Underwater Image Processing


Background

As one of the main sources for human to perceive the underwater world, the quality of underwater images (UWIs) directly determines the development of marine-related industries. However, the complex underwater environment causes severe image quality degradation (due to light absorption and scattering) and inefficient data transmission (relying on limited communication channel resources and narrow transmission bandwidth), limiting its application. Traditional solutions have drawbacks: conventional compression technologies (e.g., JPEG) are ill-suited to underwater image distortion, while Nyquist sampling-based systems increase data burden for resource-constrained platforms like AUVs. Compressive Sensing (CS) provides an effective solution by reconstructing signals from few random measurements, reducing data volume and enhancing image quality. Its combination with underwater imaging has become a research hotspot, though challenges like unstable image sparsity remain. In-depth research on underwater image CS is of great theoretical and practical value for advancing marine exploration and information acquisition efficiency. 

Challenges

 Difficulty in Image Sparsity Modeling:
Underwater Images are affected by water scattering and light absorption, commonly color shift, blurred details, and uneven , which significantly weaken their sparsity in traditional transform domains (e.g., wavelet, contourlet).

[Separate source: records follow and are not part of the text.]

RbEuP4O12 [P2_1/c]; r2SCAN shifted to the HSE06 gap; photon energy hν at the 1 per micron onset of direct absorption 3.73 eV; calculated offset of the absorption onset above the band gap 0.00 eV; photon energy hν at the 10 per micron onset of direct absorption 9.79 eV; optical absorption coefficient for vertical transitions at a wavelength of 589 nm 0.00 per μm; limiting efficiency of a 0.5-micrometre-thick solar cell based on the direct absorption spectrum 0.5 %
C12H15N3O4 [P1]; r2SCAN+rVV10 shifted to the HSE06 gap; photon energy hν at the 1 per micron onset of direct absorption 3.87 eV; calculated offset of the absorption onset above the band gap 0.05 eV; photon energy hν at the 10 per micron onset of direct absorption 4.09 eV; optical absorption coefficient for vertical transitions at a wavelength of 589 nm 0.00 per μm; limiting efficiency of a 0.5-micrometre-thick solar cell based on the direct absorption spectrum 0.1 %
MgTeO4 [P2_1/c]; r2SCAN shifted to the HSE06 gap; photon energy hν at the 1 per micron onset of direct absorption 3.67 eV; calculated offset of the absorption onset above the band gap 0.37 eV; photon energy hν at the 10 per micron onset of direct absorption 5.01 eV; optical absorption coefficient for vertical transitions at a wavelength of 589 nm 0.00 per μm; limiting efficiency of a 0.5-micrometre-thick solar cell based on the direct absorption spectrum 0.6 %
K2NaCdCl5 [Cmc2_1]; r2SCAN+rVV10 shifted to the HSE06 gap; photon energy hν at the 1 per micron onset of direct absorption 5.28 eV; calculated offset of the absorption onset above the band gap 0.19 eV; photon energy hν at the 10 per micron onset of direct absorption 5.94 eV; optical absorption coefficient for vertical transitions at a wavelength of 589 nm 0.00 per μm; limiting efficiency of a 0.5-micrometre-thick solar cell based on the direct absorption spectrum 0.0 %
NaLiThBr6 [P-31c]; r2SCAN+rVV10 shifted to the HSE06 gap; photon energy hν at the 1 per micron onset of direct absorption 5.41 eV; calculated offset of the absorption onset above the band gap 0.02 eV; photon energy hν at the 10 per micron onset of direct absorption 5.56 eV; optical absorption coefficient for vertical transitions at a wavelength of 589 nm 0.00 per μm; limiting efficiency of a 0.5-micrometre-thick solar cell based on the direct absorption spectrum 0.0 %
C3H8NO6PZn [P2_1/c]; r2SCAN+rVV10 shifted to the HSE06 gap; photon energy hν at the 1 per micron onset of direct absorption 6.99 eV; calculated offset of the absorption onset above the band gap 0.22 eV; photon energy hν at the 10 per micron onset of direct absorption 7.72 eV; optical absorption coefficient for vertical transitions at a wavelength of 589 nm 0.00 per μm; limiting efficiency of a 0.5-micrometre-thick solar cell based on the direct absorption spectrum 0.0 %
RbCdGaF6 [Imma]; r2SCAN shifted to the HSE06 gap; photon energy hν at the 1 per micron onset of direct absorption 7.26 eV; calculated offset of the absorption onset above the band gap 0.92 eV; photon energy hν at the 10 per micron onset of direct absorption 7.72 eV; optical absorption coefficient for vertical transitions at a wavelength of 589 nm 0.00 per μm; limiting efficiency of a 0.5-micrometre-thick solar cell based on the direct absorption spectrum 0.0 %
K3NdV2O8 [P2_1/m]; r2SCAN shifted to the HSE06 gap (remark: 4f levels left out); photon energy hν at the 1 per micron onset of direct absorption 5.27 eV; calculated offset of the absorption onset above the band gap 0.03 eV; photon energy hν at the 10 per micron onset of direct absorption 5.47 eV; optical absorption coefficient for vertical transitions at a wavelength of 589 nm 0.00 per μm; limiting efficiency of a 0.5-micrometre-thick solar cell based on the direct absorption spectrum 0.0 %
LaAlMoO6 [P312]; r2SCAN shifted to the HSE06 gap; photon energy hν at the 1 per micron onset of direct absorption 4.06 eV; calculated offset of the absorption onset above the band gap 0.40 eV; photon energy hν at the 10 per micron onset of direct absorption 4.27 eV; optical absorption coefficient for vertical transitions at a wavelength of 589 nm 0.00 per μm; limiting efficiency of a 0.5-micrometre-thick solar cell based on the direct absorption spectrum 0.0 %
CuAlI2Br2 [C2]; r2SCAN+rVV10 shifted to the HSE06 gap; photon energy hν at the 1 per micron onset of direct absorption 4.13 eV; calculated offset of the absorption onset above the band gap 0.17 eV; photon energy hν at the 10 per micron onset of direct absorption 4.71 eV; optical absorption coefficient for vertical transitions at a wavelength of 589 nm 0.00 per μm; limiting efficiency of a 0.5-micrometre-thick solar cell based on the direct absorption spectrum 0.0 %
Na2PbHfCl8 [P2/m]; r2SCAN+rVV10 shifted to the HSE06 gap; photon energy hν at the 1 per micron onset of direct absorption 3.61 eV; calculated offset of the absorption onset above the band gap 0.04 eV; photon energy hν at the 10 per micron onset of direct absorption 5.23 eV; optical absorption coefficient for vertical transitions at a wavelength of 589 nm 0.00 per μm; limiting efficiency of a 0.5-micrometre-thick solar cell based on the direct absorption spectrum 0.8 %
C10H17N5O5 [P2_1]; r2SCAN+rVV10 shifted to the HSE06 gap; photon energy hν at the 1 per micron onset of direct absorption 5.44 eV; calculated offset of the absorption onset above the band gap 0.21 eV; photon energy hν at the 10 per micron onset of direct absorption 5.83 eV; optical absorption coefficient for vertical transitions at a wavelength of 589 nm 0.00 per μm; limiting efficiency of a 0.5-micrometre-thick solar cell based on the direct absorption spectrum 0.0 %
CeMo3(BO3)4 [R32]; r2SCAN+U shifted to the HSE06 gap; photon energy hν at the 1 per micron onset of direct absorption 5.49 eV; calculated offset of the absorption onset above the band gap 1.55 eV; photon energy hν at the 10 per micron onset of direct absorption 6.54 eV; optical absorption coefficient for vertical transitions at a wavelength of 589 nm 0.00 per μm; limiting efficiency of a 0.5-micrometre-thick solar cell based on the direct absorption spectrum 0.0 %
KF·4H2O [P2_1/c]; r2SCAN+rVV10 shifted to the HSE06 gap; photon energy hν at the 1 per micron onset of direct absorption 7.50 eV; calculated offset of the absorption onset above the band gap 0.23 eV; photon energy hν at the 10 per micron onset of direct absorption 8.88 eV; optical absorption coefficient for vertical transitions at a wavelength of 589 nm 0.00 per μm; limiting efficiency of a 0.5-micrometre-thick solar cell based on the direct absorption spectrum 0.0 %
Ba2Cd(HPO4)2(H2PO4)2 [P2_1/c]; r2SCAN shifted to the HSE06 gap; photon energy hν at the 1 per micron onset of direct absorption 7.28 eV; calculated offset of the absorption onset above the band gap 0.69 eV; photon energy hν at the 10 per micron onset of direct absorption 7.92 eV; optical absorption coefficient for vertical transitions at a wavelength of 589 nm 0.00 per μm; limiting efficiency of a 0.5-micrometre-thick solar cell based on the direct absorption spectrum 0.0 %
Ca2VO3 [P-3m1]; r2SCAN+U shifted to the HSE06 gap; photon energy hν at the 1 per micron onset of direct absorption 3.43 eV; calculated offset of the absorption onset above the band gap 0.30 eV; photon energy hν at the 10 per micron onset of direct absorption 3.85 eV; optical absorption coefficient for vertical transitions at a wavelength of 589 nm 0.00 per μm; limiting efficiency of a 0.5-micrometre-thick solar cell based on the direct absorption spectrum 1.8 %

Dilemma in Balance of Sampling Rate and Reconstruction Quality:
Reduced sampling rates lead to the loss of effective information. The balance between insufficient data acquisition and high-quality reconstruction is the main and  core contradiction in algorithm design.

Insufficient Image Prior Information:
The reconstruction of compressive sensing highly relies on image prior information. In underwater environments, water scattering destroys the spatial correlation, and uneven illumination further distorts the image structure.

Weakness Anti-Interference Ability: 
In actual marine scenarios, dynamic interferences such as suspended particle movement, water flow disturbance, and sudden changes in illumination can lead to noisy sampling data and measurement deviations.